In that breakaway was the rider with most functional, efficient name of them all. No messing about. Two syllables and it’s done and dusted. You rattle it off, and you can get on with your day: Lars Bak.

Such simplicity suits me.

As regular readers of this blog might be aware my brain is a simple affair. I may occasionally look as if I’m deep in thought, but my mind will almost certainly be latched on to some inconsequential detail of whatever bike race happens to be going on at the time.

And today, between Haifa and Tel Aviv, almost every detail was inconsequential.

There were a couple of half-hearted breakaways “chased” down by a sluggish and complacent peloton. There were king of the mountains points for Italian team Bardiani on the single climb of the day.
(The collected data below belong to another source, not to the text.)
DFT results

formula & symmetry & case & method & remark & result \\
\hline
Hf(NCO)⁺ + NCO dissociation channel of isolated Hf(NCO)2⁺ & - & - & ωB97M-V//ωB97X-D3(BJ) & not checked against measurements; spin-contaminated & dissociation energy D_0 4.83 eV \\
atomic S on NH2/NH-covered β-Si3N4(0001) (6.0 and 6.0 per square nanometre, respectively) & - & coverage 0.67 per nm², reacted: NSH2 (with NH2 from the surface, on Si) & ωB97M-V//r2SCAN+rVV10 & not checked against measurements; other products may be lower & adsorption energy of the reacted state relative to the gas-phase molecule (negative if exothermic) -2.00 eV \\
polar orthorhombic (Pca21) ZrO2 with Zn on 9.38% of the cation sites and compensating vacancies on 4.69% of the O sites & - & stress-free, one quasi-random Zr29Zn3O61 cell, uniform polarization reversal with oxygen crossing the cation planes, through Pbcm & r2SCAN & the same calculation in r2SCAN+rVV10 missed its lab check; real films switch at far lower fields & intrinsic coercive field from the maximum slope of the switching path, forward 14.8 MV/cm; intrinsic coercive field from the maximum slope of the switching path, backward 11.5 MV/cm \\
CoCp(CO)2 adsorbed on Mo(110), with half a layer of O in threefold hollows (2×1) & - & coverage 0.89 per nm², intact & r2SCAN+rVV10 & not checked against measurements & energy of adsorption, negative when adsorption is favorable -1.93 eV \\
indium gallium zinc oxide InGaZnO4 & P2/m, #10 & O vacancy defect (VO), with its cations ordered, on the O site with 1 Ga + 3 In neighbours at a mean 2.15 Å, net spin 0 μB at charge +2 and 1 μB at charge +1, in a metastable form at charge +1 & HISS & one charge is never the lowest (negative U); this method missed its lab check & transition level ε(+1/+2) measured from the VBM 3.55 eV; transition level ε(+1/+2) measured down from the CBM 0.49 eV \\
Au(110) substrate with a pseudomorphic Mo coating & - & 1 monolayer & r2SCAN+rVV10 & - & work function 4.21 eV; minimum first-layer–substrate Au distance 2.76 Å; net Bader charge per atom of the first layer 0.67 e; size of the outermost atomic layer's Hirshfeld spin moment, per atom 2.39 Bohr magnetons; d-band center of the topmost atomic layer (EF = 0) -0.24 eV \\
(0001) surface of fluorinated α-Al2O3, 15.3 F atoms/nm² & - & reaction Al(DME)* + 3 F* → Al vacancy + AlF3(DME)(g) (DME = 1,2-dimethoxyethane) at a top Al atom (originally bonded to 3 O and 3 F), 1.37 nm² cell & rev-vdW-DF2//r2SCAN+rVV10 & not checked against measurements; a state may be metastable & energy cost of releasing the etch product from the surface into the gas phase 2.33 eV \\
amorphous InZnO_x (In/Zn = 1/5) & - & In atom (bonded to 5 O; to 6 O without the defect; 2.63 Å from the defect) at an O vacancy (charge 0; the missing O was bonded to 3 In and 2 Zn; nearest metals In at 1.5 Å, Zn at 2.2 Å, Zn at 2.3 Å, In at 2.6 Å and In at 2.6 Å) & HSE06 on r2SCAN geometries & such values missed their lab check, which had only other elements; a learned potential made the glass; the sign means little, as η is near 1 & indium-115 quadrupolar coupling C_Q -141 MHz \\
reaction of adsorbed Ta(CH3O)5 with adsorbed H to form adsorbed Ta(CH3O)4 and adsorbed CH3OH on the Si-terminated (10-12) facet of TaSi2 & - & - & r2SCAN+rVV10//rev-vdW-DF2 & the same calculation in rev-vdW-DF2 missed its lab check; the saddle is only one stage's, and another may be higher; DFT didn't follow the whole path & activation barrier from reactants adsorbed at infinite separation 1.74 eV \\
w-GaN:Y with Y at 33.3% of cation sites & - & (0001) film at +2% biaxial strain, one quasi-random Ga32Y16N48 cell, lowest unconstrained path found for polarization reversal in 48 formula units & r2SCAN+rVV10 & - & transition-state volume per cation 27.29 Å3; c/a ratio at the saddle point 1.514; theoretical band gap (at the transition state) 1.8 eV \\
free-standing (010) slab of monoclinic (P21/c) Hf0.5Zr0.5O2 with 12 cation layers & - & Hf and Zr in alternate planes, bare & r2SCAN+rVV10 & the same calculation in HSE06 missed its lab check; the k-mesh can miss a band edge & E_vac − E_VBM(bulk) on the side with the higher vacuum level 8.17 eV; IP (bulk VBM, lower-vacuum-level side) 8.10 eV \\
gaseous CF3CHFCHF2 & - & name: 1,1,1,2,3,3-hexafluoropropane & ωB97X-D3(BJ) & - & least positive fluorine partial atomic charge (Hirshfeld) -0.09 e; most positive Hirshfeld charge on a single F atom -0.07 e; least positive Hirshfeld partial charge among the CH groups 0.07 e; highest net charge on an individual CH group from Hirshfeld population analysis 0.18 e; Hirshfeld charge of the C atom with no attached H 0.20 e \\
amorphous Ta2O5 with 4.7 OH per nm² & - & reaction MoOCl4 → MoOCl3* + Cl* (with one of the surface's O pulled off it and onto the Mo), 1.27 nm² cell & ωB97M-V//r2SCAN+rVV10 & not checked against measurements; one patch of a glass that a learned potential made; other bonds change too; the slab has a lower form & reaction energy before product desorption, relative to the separated reactants -2.13 eV \\
Si(100)-(2×1):H with one H per dimer atom & - & reaction Si-H* + Ru(tmm)(CO)3 → Si-Ru(CO)3(tmm·H)* (Ru(tmm)(CO)3 = tricarbonyl(trimethylenemethane)ruthenium) at a full inhibitor layer of butylphosphonic acid (bound by BuPO3H2 + H* → PC4H10O3* + H2; 5.1 per nm²), 1.18 nm² cell & optB88-vdW//r2SCAN+rVV10 & not checked against measurements; a surface atom is drawn up, over an unknown barrier; from a constrained structure, not a true saddle; its electronic state is in doubt; other bonds change too & energy of the transition state with respect to the separated reactants 5.30 eV; activation barrier from the adsorbed state 5.91 eV; ΔE‡ shift of the TS level by the inhibitor (inhibited − uninhibited, best site on each) 4.22 eV \\
dissociation of adsorbed C2H2 into adsorbed CHC and H on the Al/Sc-terminated Al3Sc(111) surface & - & - & RPBE//rev-vdW-DF2 & not checked against measurements & reaction energy with each species adsorbed separately 0.59 eV \\
SiBr2Cl on the Si-terminated C49-TiSi2(021) surface (a < c < b) & - & - & rev-vdW-DF2 & this method missed its lab check; some starts fell apart, so it may be short-lived & formation energy w.r.t. HCl(g) + SiH4(g) + HBr(g) + H2(g) -3.23 eV \\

BMC livened things up as Rohan Dennis* was propelled into pink with the time bonus at the second intermediate sprint.

Embed from Getty Images

And then, against the concrete backdrop of the Israeli motorway network we had kilometre, after kilometre, after kilometre, after kilom…

I do apologise.

I appear to have nodded off there recalling the tedium of the run-in to Tel Aviv.

I’ve nothing against Guillaume Boivin, who put in a sterling yet so obviously doomed effort that the word doomed doesn’t quite do it justice. But it was dull. And grey. And concrete.

At one point the cameras panned past some roadworks and I found myself scanning the scene for some wet paint, mid-dry, to liven matters up.

Top Italian Sprinter Elia Viviani won’t mind, of course. He was the clear favourite for today’s stage and won it with formidable speed. He gets another win on his record, a few extra Euros in the bank, some champagne on the podium, and perhaps the greatest prize of all for an Italian sprinter in the Giro d’Italia.

Embed from Getty Images

When legendary king of the Giro Mario Cipollini starts bad mouthing the quality of sprinting in the race (if he hasn’t already, he will at some point announce to anyone within earshot that he could still beat them all now, today, in this race, at the age of 51) Viviani now gets to answer back.

To actually silence the actual Mario Cipollini is not realistic. With a sprint win in the bag Viviani can at least now rise above it.

As for the Greatest Race In The Most Beautiful Place™ we can only hope today was a blip.

*We can’t ignore the fact that Sean Kelly, on the Eurosport coverage, continues to persist with “Ronan” Dennis, rather than the infinitely more correct “Ro-han”. I am working on the basis that he’s doing this on purpose. A knowing nod to his habit of strangling the odd word every now and again. Either that, or he thinks the BMC man is a fellow Irishman and he’s trolling Dennis’s parents.